Disadvantaged area payments are in line to be paid in the last week of September, according to the Department of Agriculture.

Eligibility inspections are needed to clear the way and progress the claims. It is hoped that more than the €120,000m to 60,000 farmers that was paid out last year will be paid out in the initial payment run. This would provide a much-needed boost to cashflows.

SFP query letters continue to be posted out and farmers should respond quickly to ensure their application is clear for payment.

Farmers will also receive the advance 50% payment worth over €500m in total from 16 October. However, the Commission is considering allowing 100% of direct support to be paid out to farmers from 16 October. The balance of direct payments is usually made on 1 December.

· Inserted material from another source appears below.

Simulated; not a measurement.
{"formula": "Mg2GeO4", "space_group": "Pnma", "property": "point defect", "of": {"defect": "interstitial Mg"}, "method": {"name": "HSE06 supercell at one k-point, with the atoms held where r²SCAN left them after a search in PBEsol, and corrected for its size", "program": "VASP 6.6.1, with our DFT code for the band gap and the permittivities, and pydefect 0.10.1 for the correction", "known_error": "This sort of defect wasn't checked systematically, but donors' levels deeper than 0.1 eV were 0.3 eV from measured ones on average, and anion vacancies' 0.5 eV."}, "notes": ["Charges from +2 to 0 were calculated, in a supercell of 112 atoms whose images lie 11.5 Å apart. There, at one mean-value k-point, away from Γ, VASP relaxed seven defect structures with PBEsol, and then, with r²SCAN, the best at each charge that the defect held. A relaxation stops, often at its first step in the second functional, once it is predicted to gain under 4 meV more in the first or 8 meV in the second, and that gain is counted. One that runs out of steps may have up to 50 meV left. The size correction (after Kumagai and Oba) uses a static permittivity of 7.4 to 7.7 by axis.", "Only its likeliest places were calculated, so a lower one may have been missed. Only the nearest neighbours are listed, so longer bonds may be left out.", "The remaining notes are on the crystal's structure and ground state.", "A real form can lie above another if it is made at high pressure or temperature. DFT can also misrank two forms, as r²SCAN puts rutile above anatase, and hcp Co above bcc.", "The gap in r²SCAN is typically 20 to 30% too narrow, by our tests."], "caution": "Some of these results are doubtful; see the notes after them.", "values": {"host_band_gap_eV": 5.47, "stable_charges": [2, 0], "further_charges_may_be_stable": true, "transition_levels": [{"charges": "+2/0", "above_valence_band_eV": 4.52, "below_conduction_band_eV": 0.95}]}, "structure": {"cell": {"a": 10.292, "b": 6.023, "c": 4.913}, "sites": [["Mg", "4a", 0, 0, 0], ["Mg", "4c", 0.2243, 0.25, 0.4928], ["Ge", "4c", 0.4053, 0.25, 0.9356], ["O", "4c", 0.06, 0.25, 0.7292], ["O", "4c", 0.4082, 0.25, 0.2883], ["O", "8d", 0.1647, 0.521, 0.2661]], "relaxed_in": "r²SCAN", "starting_structure": "a calculated one from the Materials Project"}, "ground_state": {"method": "r²SCAN", "program": "our DFT code", "energy_above_hull_meV_per_atom": 18, "magnetic_order": "none"}, "notes_on_the_results": {"notes": ["VASP then ran HSE06 on three of the defect's structures and on the perfect cell, with the atoms held. Those are the states that were stable in r²SCAN or might become so, and the hybrid hasn't tested any other charge. The valence-band top is the perfect cell's highest level, moved by r²SCAN's step from its k-point to the true top, and the gap of 5.5 eV is HSE06's by our DFT code.", "As the Fermi level rises through the gap, the defect's charge goes from +2 to 0. (+2/0) lies 4.52 eV above the valence-band top and 0.95 eV below the conduction-band bottom. It takes more than one electron at once, but there the charge +1 lies 0.03 eV higher, so near that a negative U isn't shown. No negative state was found to be stable in the gap.", "Counting from the valence-band top, the study from r²SCAN's energies, in the same gap, has (+2/+1) at 4.42 eV; (+1/0) at 4.52 eV.", "At a charge of +2, it has 4 O at 1.88 to 2.04 Å, and one Mg atom has moved 1.4 Å away from it. At a charge of 0, it has 6 O at 2.05 to 2.12 Å.", "No run was made at a negative charge, since the search stops where PBEsol shows no level of the defect's own for more electrons, so such a state isn't ruled out.", "HSE06 often makes so wide a gap too narrow, by a few tenths of an eV or, in the widest, by over 2 eV, so levels may lie further from one edge or both than is given, and one just inside the true gap may be missed.", "The remaining notes are on the crystal's structure and ground state.", "The crystal lies 18 meV per atom above another structure of this formula, a measured one (COD 9010486) in space group Fd-3m."]}, "run_times": {"this_property": ["Our DFT code, r²SCAN single point (28 atoms, 36 k-points): 12 s on 4 vCPUs (AMD EPYC).", "Our DFT code, HSE06 single point (28 atoms, 16 k-points): 42 s on 16 vCPUs (AMD EPYC).", "Our DFT code, r²SCAN single point with band energies (28 atoms, 64 k-points, bands at 4 k-points): 22 s on 4 vCPUs (AMD EPYC).", "Our DFT code, r²SCAN DFPT Γ-point phonons, permittivity and Born charges with their ground state (28 atoms, 36 k-points, further k-points of its own for the field's response): 74 s on 16 vCPUs (AMD EPYC).", "pydefect, finite-size charge corrections, 9 runs: 2 to 3 s each on 4 vCPUs, summing to 22 s.", "Its runs, timed or not, include those on the perfect crystal, and the semilocal search for the defect's structures."]}}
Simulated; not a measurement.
{"formula": "KTl2NpBr6", "space_group": "P2_1/c", "property": "orbital make-up of the electronic states", "method": {"name": "r²SCAN+U (U = 1 eV on Np), with Löwdin's projections of the states", "program": "dft", "known_error": "We haven't tested it with a U on an f shell, and without a U another choice of orbitals often changes a share by 10 to 60% of itself, and typically moves a centre by 0.1 eV, or by 0.3 for an early metal's d and 0.7 for a metal's p."}, "notes": ["The DFT code projects the states on free atoms' orbitals, made orthogonal by Löwdin's method, and our own script averages over energy, so counts and shares are approximate.", "A shell's centre is the mean energy of the middle 80% of its filled states, over all its element's atoms, and its marks are the means around their 10% and 90% points. Its count includes its share of the bonds, so a formally empty shell has one too.", "Energies are from the valence-band top, and states are counted down to −12 eV, or −17 for K 3p, Tl 6s, Tl 6p, Np 6d and Br 4p. A shell may have gaps between its marks, so its centre is a mean and needn't be a level. Weight in a distant band can pull a mark far out, and the centre too.", "The U lowers the filled states of the shell that it acts on and raises the empty ones, so these figures depend on its size.", "In reality the 5f states of Np are much changed by spin–orbit coupling and by correlation, which are left out, so their figures are only a rough guide.", "The shares of the highest filled and the lowest empty state are means over any states that are degenerate with them. Those within 0.3 eV can differ, since a flatter band nearby can outweigh that state.", "The rest of the states lies in shells that aren't named, such as most elements' outer s, or in no orbital, as between the atoms. Most metals' empty p shells aren't projected on, so their neighbours' counts and shares take in part of that weight.", "The d shell of Np is wide enough to take in part of the neighbours' states, so its weight in the filled states can be too high.", "These states are calculated without spin–orbit coupling, which would split Br 4p and Tl 6p.", "The remaining notes are on the crystal's structure and ground state.", "The ground state's moments on neptunium are the spins alone, without the orbital moments that spin–orbit coupling brings. The real moments on neptunium, and their order, may be quite different, or they may vanish.", "With spin–orbit coupling a gap in r²SCAN+U is usually too narrow, so it needn't be nearer the real one than the gap without.", "r²SCAN+U can choose the wrong magnetic order, or give one to a crystal that really has none."], "caution": "The crystal's structure or ground state is in some doubt; see the notes after the results.", "values": {"filled_shells": {"K 3p": {"electrons_per_atom": 6.0, "centre_eV": -13.16, "lower_mark_eV": -13.3, "upper_mark_eV": -13.1}, "Tl 6s": {"electrons_per_atom": 2.0, "centre_eV": -4.26, "lower_mark_eV": -5.2, "upper_mark_eV": -1.4}, "Tl 6p": {"electrons_per_atom": 0.7, "centre_eV": null, "lower_mark_eV": null, "upper_mark_eV": -2.0}, "Np 6d": {"electrons_per_atom": 1.7, "centre_eV": null, "lower_mark_eV": null, "upper_mark_eV": -2.1}, "Np 5f": {"electrons_per_atom": 4.2, "centre_eV": -0.32, "lower_mark_eV": -1.9, "upper_mark_eV": 0.0}, "Br 4p": {"electrons_per_atom": 5.4, "centre_eV": -2.35, "lower_mark_eV": -3.4, "upper_mark_eV": -1.6}}, "shares_within_0.3_eV_of_the_valence_band_top_percent": {"Np 5f": 87, "Br 4p": 12, "the rest": 1}, "shares_within_0.3_eV_of_the_conduction_band_bottom_percent": {"Np 5f": 94, "Br 4p": 3, "Tl 6p": 2, "the rest": 1}, "shares_of_the_highest_filled_state_percent": {"Np 5f": 83, "Br 4p": 16, "the rest": 1}, "shares_of_the_lowest_empty_state_percent": {"Np 5f": 95, "Tl 6p": 3, "Br 4p": 1, "the rest": 1}, "other_spins_edge_below_the_valence_band_top_eV": 1.03, "other_spins_edge_above_the_conduction_band_bottom_eV": 0.41, "top_and_bottom_have_opposite_spins": false}, "structure": {"cell": {"a": 7.711, "b": 8.6, "c": 13.185, "beta": 121.24}, "sites": [["K", "2a", 0, 0, 0], ["Tl", "4e", 0.1992, 0.086, 0.7343], ["Np", "2d", 0.5, 0, 0.5], ["Br", "4e", 0.1374, 0.169, 0.4495], ["Br", "4e", 0.2583, 0.7161, 0.4192], ["Br", "4e", 0.4028, 0.0614, 0.2593]], "relaxed_in": "r²SCAN+U (U = 1 eV on Np)", "starting_structure": "a calculated one from the Alexandria database"}, "ground_state": {"method": "r²SCAN+U", "program": "dft", "energy_above_hull_meV_per_atom": 24, "magnetic_order": "ferromagnetic", "kind_of_order_is_decided_in_this_method": false}, "notes_on_the_results": {"notes": ["Part of Tl 6p lies far down, among the s bands, which pull its lower mark down to −14.5 eV, and can pull its centre too, which comes out at −4.25 eV, so neither is given as a value.", "Part of Np 6d lies far down, among the s bands, which pull its lower mark down to −14.6 eV, and can pull its centre too, which comes out at −4.47 eV, so neither is given as a value.", "The highest energy at which K 3p holds most of the states is −13.11 eV, and the next band begins 2.30 eV above that.", "The remaining notes are on the crystal's structure and ground state.", "The magnetic order is undecided, since the lowest states are too close to rank with confidence. The spins lie 7.7 Å or more apart and hardly couple, so they would be paramagnetic at all but the lowest temperatures.", "The electrons with a U may settle in several states, and this is the lowest that a search found in this cell."]}, "run_times": {"this_property": ["r²SCAN+U single point with density of states (20 atoms, 36 k-points, 280-point k-mesh for the density of states, spin-polarised): 3.5 min on 16 vCPUs (Intel Xeon)."]}}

The move is to try to take the pressure off those who are struggling with cashflow problems in the aftermath of the Russian food ban.

The Commission gave the green light to CAP emergency market measures worth €125m to ease the pressure in the perishable fruit and vegetable sectors.

It is still not clear whether these funds would come from the €423m agricultural crisis reserve taken from farmers SFP last year. Ireland contributed €12m to the crisis reserve fund, so if it is used, the amount paid back to farmers will be reduced in line with the percentage used.

Unused funds from this reserve are returned to farmers with their 2014 SFP. However, a new crisis reserve for 2015 has to be created by taking €433m or around 1% from all farmers’ direct payments.

The Commission is expected to announce further measures to help the market, such as aid to private storage for dairy, after the meeting of agri experts in Brussels today (Thursday).